Add grilled chicken, flatbread and tabouli and you've got a Sunday feast.
2 bunches fresh asparagus
60ml extra virgin olive oil
2 tsp white wine vinegar
4 very fresh free-range or organic eggs
freshly ground black pepper
350g Greek-style yoghurt
1 garlic clove, crushed to a paste with a pinch of salt
1 punnet sweet cherry tomatoes, halved
1 cucumber, peeled and seeded, cut into 1cm-thick half-moons
sriracha chilli sauce
basil leaves, to serve (optional)
1. Break off the last 2cm of asparagus to remove dry ends. Place a large non-stick frying pan on a medium heat and add olive oil. When hot, add asparagus, season with salt, and cook for about 5 minutes, shaking the pan (the asparagus should blister a little and soften). Remove from heat.

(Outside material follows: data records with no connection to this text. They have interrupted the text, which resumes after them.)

Simulation summary

GGA-PBEsol gives rosiaite-type SrSb₂O₆ a formation energy per atom of -2.02 eV atom⁻¹. PET-OMAD-S (machine-learned potential) gives monoclinic ordered Ta₀.₅Nb₀.₅P (No. 7) a formation energy per atom of -1.07 eV atom⁻¹. Experimentally, HfTiO4 (orthorhombic alpha-PbO2 type, disordered, Pbcn) has a formation enthalpy of -2034 kJ/mol, or -3.513 eV/atom (powder, 298 K, oxide-melt solution calorimetry with tabulated oxide enthalpies). DFT-LDA predicts that orthorhombic ordered Hf₀.₅Ti₀.₅O₂ (No. 47) (remark: doubtful: it includes the strain energy of another functional's geometry) has a formation energy per atom of -3.53 eV atom⁻¹. MACE-MPA-0 (machine-learned potential) predicts that monoclinic Hg₃SSeBr₂ (No. 5) has a formation energy per atom of -0.42 eV atom⁻¹. GGA-PBEsol gives monoclinic Pd₂Au₃ (No. 12) a formation energy per atom of -0.07 eV atom⁻¹. SevenNet-0 (machine-learned potential) predicts that a sheet of SrHfTe6 (Amm2) (1 layer) (remark: doubtful: it includes the strain energy of another functional's geometry) has a formation energy per atom of -0.69 eV atom⁻¹. GGA-PBEsol predicts that tetragonal TiNbRu₂ (No. 123) has a formation energy per atom of -0.47 eV atom⁻¹. GGA-PBE predicts that O3-NaCoO₂ (No. 166) (remark: doubtful: it includes the strain energy of another functional's geometry) has a formation energy per atom of -1.30 eV atom⁻¹. SevenNet-0 (machine-learned potential) predicts that trigonal Pt₄NiSi₅ (No. 156) has a formation energy per atom of -0.53 eV atom⁻¹. GGA-PBEsol gives hexagonal Ta₄NbVN₆ (No. 174) a formation energy per atom of -1.32 eV atom⁻¹. MACE-MPA-0 (machine-learned potential) gives hexagonal WCu₅ (No. 182) a formation energy per atom of 0.32 eV atom⁻¹. PBE+D3(BJ) gives ZrSnTe4 (P2/m) a formation energy per atom of -0.46 eV atom⁻¹. GGA-PBEsol gives K4ZnAsP (R3m) a formation energy per atom of -0.43 eV atom⁻¹. GGA-PBEsol gives an isolated sheet of Al₃BN₄ a formation energy per atom of -0.82 eV atom⁻¹. GGA-PBE predicts that rhombohedral GaAlNP (No. 160) has a formation energy per atom of -0.38 eV atom⁻¹. PW91 predicts that monoclinic LiCo₂S₂O₂ (No. 8) has a formation energy per atom of -0.97 eV atom⁻¹. PET-OMat-S (machine-learned potential) gives an isolated sheet of monoclinic TiSnS₂Se₂ (No. 12) (1L nanosheet) (remark: doubtful: it includes the strain energy of another functional's geometry) a formation energy per atom of -0.72 eV atom⁻¹. MACE-MPA-0+D3(BJ) (machine-learned potential) predicts that Hf4S5Se3 (Cm) has a formation energy per atom of -1.59 eV atom⁻¹. SCAN predicts that cubic Sc₆MgCdC₂ (No. 225) (remark: doubtful: it includes the strain energy of another functional's geometry) has a formation energy per atom of -0.51 eV atom⁻¹. GGA-PBEsol predicts that an isolated sheet of monoclinic Sn₂Pt₂S₇Se (No. 8) (1L nanosheet) (remark: doubtful: it includes the strain energy of another functional's geometry) has a formation energy per atom of -0.39 eV atom⁻¹. rev-vdW-DF2 predicts that monoclinic ordered PtS₀.₅Se₁.₅ (No. 10) has a formation energy per atom of -0.40 eV atom⁻¹. GGA-PBE predicts that monoclinic Y₂ScIn₃N₆ (No. 6) has a formation energy per atom of -0.70 eV atom⁻¹. PET-OMat-S+D3(BJ) (machine-learned potential) gives Sc6In2GaN9 (P-31m) a formation energy per atom of -1.38 eV atom⁻¹. PW91 predicts that Sr4Hf4Pb4BiAs (P1) (remark: doubtful: it includes the strain energy of another functional's geometry) has a formation energy per atom of -0.36 eV atom⁻¹. r²SCAN gives monoclinic AlIn₅P₂As₃Sb (No. 8) a formation energy per atom of -0.36 eV atom⁻¹. GGA-PBEsol predicts that orthorhombic NbVB₄ (No. 71) has a formation energy per atom of -0.76 eV atom⁻¹. rev-vdW-DF2 predicts that monoclinic SnGeSb₄Te₈ (No. 12) has a formation energy per atom of -0.15 eV atom⁻¹. GGA-PBE gives AlCo3 (Pm-3m) a formation energy per atom of -0.17 eV atom⁻¹. r²SCAN predicts that BaPbO3 (Imma) has a formation energy per atom of -1.96 eV atom⁻¹. GGA-PBEsol gives rhombohedral CdAl₂SO₃ (No. 166) a formation energy per atom of -1.97 eV atom⁻¹. Experimentally, MgGeO3 (phase not stated) has a formation enthalpy of -1208.3 kJ/mol (298 K). GGA-PBEsol predicts that monoclinic MgGeO₃ (No. 12) has a formation energy per atom of -2.25 eV atom⁻¹. GGA-PBEsol predicts that rhombohedral YLuSe₂F₂ (No. 166) (remark: doubtful: it includes the strain energy of another functional's geometry) has a formation energy per atom of -2.85 eV atom⁻¹.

compound; system; method; remark; result
otherwise H-terminated Si(001)-(2×1) with nonrebonded SB steps; "reaction Si2H5* + H* → SiH2* + SiH4(g) (elimination from an adsorbed fragment; the group's SiH3 leaves with the other site's H) at two neighbouring atoms of a step's edge (Si-Si2H5 and Si-H), 4.73 nm² supercell"; rev-vdW-DF2//r2SCAN+rVV10; not checked against measurements; "activation energy barrier (Ea) 2.52 eV; reverse barrier from the adsorbed products 0.27 eV"
otherwise H-passivated 4H-SiC(000-1) surface with bilayer-high steps; reaction SiCl3CH3(g) → SiCl2CH3* + Cl* (dissociative adsorption) at two neighbouring atoms of a step's edge (bare Si and bare Si), 2.62 nm² supercell; r2SCAN+rVV10; "this method missed its lab check on barriers; a barrierless path may exist; a higher saddle may lie on the way; a spin crossing wasn't calculated; a structure isn't fully relaxed"; "ΔE‡ (from the adsorbed state) 0.48 eV; overall energy barrier (largest rise from any state to a later one) 0.48 eV"
amorphous SiO2 surface with an OH density of 4.1 nm⁻²; reaction O-H* + Si2H6 → O-SiH3* + SiH4 (first ligand exchange), 1.45 nm² supercell; ωB97M-V//r2SCAN+rVV10; "r2SCAN+rVV10 missed its lab check on barriers; one patch of a glass that a learned potential made"; "ΔE‡ (from the adsorbed state) 1.98 eV; transition-state energy relative to the separated reactants 1.41 eV; reverse barrier from the adsorbed products 2.94 eV; energetic span δE, max(Ej − Ei) with state j after state i, desorption included 1.98 eV"
native oxide of molybdenum, modeled as amorphous MoO3 with 4.1 OH per nm²; reaction O-H* + HfCp2Me2 → O-Hf(C5H5)2Me* + CH4 (HfCp2Me2 = bis(cyclopentadienyl)dimethylhafnium), surface cell area 1.46 nm²; r2SCAN+rVV10; "this method missed its lab check on barriers; from a constrained structure, not a true saddle; one patch of a glass that a learned potential made"; "barrier height measured from the adsorbed state 0.58 eV; transition-state energy relative to the separated reactants -0.33 eV"
bare Mo(110); "reaction CHO2* → H* + CO2 at a full inhibitor layer of HCOOH (bound by HCOOH → CHO2* + ½ H2; 7.2 per nm²), 1.54 nm² cell"; r2SCAN+rVV10; "this method missed its lab check on layers' densities and losses; a higher saddle may lie on the way"; kinetic barrier 1.57 eV
amorphous Si3N4 with 4.3 NH2 and 4.3 NH per nm²; reaction W(CO)6 → WC6O6* (in which the surface's Si-N bond parts), 1.16 nm² cell; optB88-vdW//r2SCAN+rVV10; "r2SCAN+rVV10 missed its lab check on barriers; its edge-sharing tetrahedra may be unusually reactive; one patch of a glass that a learned potential made; the slab has a lower form"; "barrier height measured from the adsorbed state 1.17 eV; transition-state energy relative to the separated reactants 0.49 eV"
amorphous Al2O3 with 7.2 F/nm²; ligand transfer F* + AlH(CH3)2 → H* + AlF(CH3)2, which hands H to a top Al atom (originally bonded to 2 O and 2 F), 1.11 nm² supercell; rev-vdW-DF2//r2SCAN+rVV10; "r2SCAN+rVV10 missed its lab check on barriers; no saddle was found; one patch of a glass that a learned potential made; the barrier may be largely the molecule's release from another site; the surface is metastable, as it has a lower form"; barrier height measured from the adsorbed state 1.34 eV
clean ZnO(10-10) surface (wurtzite, B4); reaction Hf(NMe2)4 → Hf(NMe2)3* + NMe2* (dissociative adsorption), 1.34 nm² supercell; HSE06-D3(BJ)//r2SCAN+rVV10; "r2SCAN+rVV10 missed its lab check on barriers; a higher saddle may lie on the way; crowded by its periodic images; the saddle covers only a later part of the step"; "ΔE‡ (from the adsorbed state) 0.15 eV; transition-state energy relative to the separated reactants -3.71 eV; energy barrier of the reverse step 0.11 eV"
bare (111) face of copper; "reaction C2H3O2* → CH3* + CO2 at a full inhibitor layer of acetic acid (bound by AcOH → C2H3O2* + ½ H2; 6.7 per nm²), surface cell area 1.48 nm²"; r2SCAN+rVV10; "this method missed its lab check on layers' densities and losses; a surface atom is also pulled from its site"; kinetic barrier 2.70 eV
bare (110) face of tungsten; reaction Ru(EtCp)(dmpd) → Ru(dmpd)* + EtCp* (Ru(EtCp)(dmpd) = (2,4-dimethylpentadienyl)(ethylcyclopentadienyl)ruthenium), surface cell area 1.13 nm²; optB88-vdW//r2SCAN+rVV10; "r2SCAN+rVV10 missed its lab check on barriers; a higher saddle may lie on the way; crowded by its periodic images; the adsorbed molecule has a nearly broken bond; the saddle may be that of another motion"; barrier height measured from the adsorbed state 0.91 eV
hydroxylated m-HfO2(001), OH_br density = 7.6 nm⁻² (br = bridging); reaction O-H* + AlMe2Cl → O-AlMeCl* + CH4 (first ligand exchange), 1.06 nm² supercell; ωB97M-V//r2SCAN+rVV10; r2SCAN+rVV10 missed its lab check on barriers; "ΔE‡ (from the adsorbed state) 0.55 eV; transition-state energy relative to the separated reactants -1.78 eV; reverse barrier from the adsorbed products 2.45 eV"
H/Si0.5Ge0.5(100)-(2×1) (two H per dimer, one on each atom); reaction Si-H* + aniline → Si-NHPh* + H2, surface cell area 1.22 nm²; ωB97M-V//r2SCAN+rVV10; "r2SCAN+rVV10 missed its lab check on barriers; one random arrangement of the alloy"; "barrier height measured from the adsorbed state 1.82 eV; transition-state energy relative to the separated reactants 1.33 eV"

2. Meanwhile, bring a large saucepan of water to the boil. Reduce the heat to low, then add the vinegar and a pinch of salt. Stir the water rapidly in one direction to create a whirlpool effect. One by one, break the eggs into a cup and slide them into the water, gently tipping the cup near the surface of the water. When the eggs are cooked to your liking (about 3 minutes for a soft yolk), remove with a slotted spoon. Season with salt and pepper.
3. Combine the yoghurt and garlic in a bowl and season to taste. Place a large dollop of the yoghurt in the centre of each plate and smooth out.
4. Mix the tomatoes and cucumber together in a bowl and season with sea salt and pepper. Spoon the salad over the yoghurt along with the asparagus spears. Top with an egg, drizzle with the chilli sauce and garnish with basil leaves, if using. Serve immediately.